| Zeek, I've been lucky enough to have benefitted from Sqlalchemy and Mako (but it's been awhile). Thanks. This article looked like it was going to hit the sweet spot of stuff I'm curious about, but I found I was still left with questions. If you (or anyone) will indulge me... I'll try and ask a question to help clarify matters. I work at a University on legacy ERP system(s). During registration there are 800+ concurrent connections but normally it floats around 200. Most all of these connections are idle. As you pointed out, a db may not be io/context bound (still hazy on that one). At the end of the day I consider myself technically astute, but basically a crud business programmer. I understand ACID and transactions; threads and async, maybe not so much. Where I've always thought async could provide benefit would be in the following scenario.
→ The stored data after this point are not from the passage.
Computed values

MgHg2ZnTe4 (Pmm2); HSE06 hybrid DFT (remark: doubtful: two programs disagree under PBEsol); V/N 33.2 A^3/atom
tetragonal copper cadmium germanium selenide, [110] axis strained uniaxially by -1.2%; DFT (PBEsol); V/N 22.5 A^3/atom
BaCuSeO6 (P312); GAM; V/N 14.5 A^3/atom
CrRhNi2 (F222), (001) biaxial strain, ε = -1.2%; MACE-MPA-0 (machine-learned potential); V/N 11.9 A^3/atom
Al3P2As (P3m1); optB88-vdW; V/N 21.6 A^3/atom
K3Cl2Br (P-3m1); DFT-LDA; V/N 29.4 A^3/atom
HgZnSeTe (P-4m2); Stillinger-Weber (force field); V/N 28.0 A^3/atom
TiAg2Al (P4/mmm); HSE12; V/N 16.8 A^3/atom
VRh (Cmmm), [010] axis strained uniaxially by -1.5%; MACE-MPA-0 (machine-learned potential); V/N 13.6 A^3/atom [experiment: unstrained VRh (P4/mmm): volume 13.58 Å³/atom (diffraction)]
SnGe4C (Cm), [001] axis strained uniaxially by -0.5%; r2SCAN meta-GGA; V/N 20.3 A^3/atom
CoSnO3 (cobalt metastannate) (R-3), [0001] axis strained uniaxially by -3%; rigid-ion Morse (force field); V/N 11.3 A^3/atom
BaCa2Sn (Cmcm); r2SCAN+D3(BJ)-ATM+SOC; V/N 39.1 A^3/atom
BiOF (bismuth oxyfluoride) (R-3m); HSE06 hybrid DFT; V/N 15.6 A^3/atom [experiment: BiOF (P4/nmm): volume 14.57 Å³/atom (diffraction)]
YScGe (I4/mmm); r2SCAN meta-GGA; V/N 23.3 A^3/atom
Y3InN (Pm-3m); DFT (PBEsol) (remark: doubtful: two programs disagree under PBEsol); V/N 21.6 A^3/atom
Pd3Sn (P63/mmc); MACE-MPA-0 (machine-learned potential); V/N 16.6 A^3/atom [experiment: Pd3Sn (Pm-3m): volume 15.71 Å³/atom (diffraction)]
BaCaN4 (C2); DFT (PBEsol); V/N 15.0 A^3/atom
Ti5Mo4 (P-3m1), (10-10) biaxial strain, ε = +2.4%; PET-OMat-S (machine-learned potential); V/N 16.3 A^3/atom
HfPt2SSe5 (P3m1); r2SCAN+D3(BJ); V/N 22.1 A^3/atom
SrLaGaO4 (strontium lanthanum gallate) (I4mm); TPSS; V/N 13.4 A^3/atom
TiRhCuSn (F-43m); LAK; V/N 16.0 A^3/atom
MnPt2Se6 (C2/m), spins alternating (110) planes; r2SCAN+rVV10; V/N 22.2 A^3/atom
In2AsPS6 (Pmmm); DFT (PBEsol); V/N 23.2 A^3/atom
Ba2Na3Se2Te2 (I4/mmm); DFT (PBEsol); V/N 31.5 A^3/atom
C2H5N3O3 (Cc); HSE06+D3; V/N 8.3 A^3/atom [experiment: volume 8.42 Å³/atom (77 K, diffraction)]
ZnGaF5 (Immm), [100] axis strained uniaxially by -1.5%; PET-MAD-S 1.6+D3(BJ) (machine-learned potential); V/N 12.2 A^3/atom
MgCdTe2 (R3m); DFT (PBEsol); V/N 33.8 A^3/atom
BaAl4 (I4/mmm), (001) biaxial strain, ε = +0.75%; PET-OMAD-S (machine-learned potential); V/N 23.2 A^3/atom
Na2FeH4 (I4/mmm); optB86b-vdW; V/N 9.5 A^3/atom
Li2CaZrAs4 (P4mm), (110) biaxial strain, ε = +1.5%; DFT (PBEsol); V/N 19.0 A^3/atom
Co3Au3Sn2 (Pm), -1% uniaxial strain along [010]; DFT (PBEsol); V/N 15.6 A^3/atom
InB6N4As3 (Imm2); PET-OMat-S (machine-learned potential); V/N 10.4 A^3/atom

Our apps make a large # of procedural db calls today. If after studying them I realize that many are independent (i.e. reads) and could be 'batched' could that not provide a big performance/latency improvement? I.e. instead of the serial sequence of calls that happen now (even if a stored proc), async allows me to submit multiple sql calls. What I'm calling batch. In this ideal world, sqlalchemy would take care of the details (perhaps with some guidance directives as to whether ordering of results was important) and assemble the results. Is this not a possible future 'async' sqlalchemy with superior responsiveness? Don't threads block on each sql request? |
The rudimental SQLAlchemy-emulation system within aiopg right now can probably accommodate this use case but it is Postgresql specific. "Legacy ERP system" sounds like there's some different database in play there, if you are relying upon closed-source drivers you'd have to get access to a non-blocking API within them. Else you're stuck with threads.
acveilleux's point about caching here is very relevant and I thought of that also. if these are indeed independently read sets of fairly non-changing data, pulling it from a cache is the more traditional approach to reducing latency (as well as the need for 800+ database connections).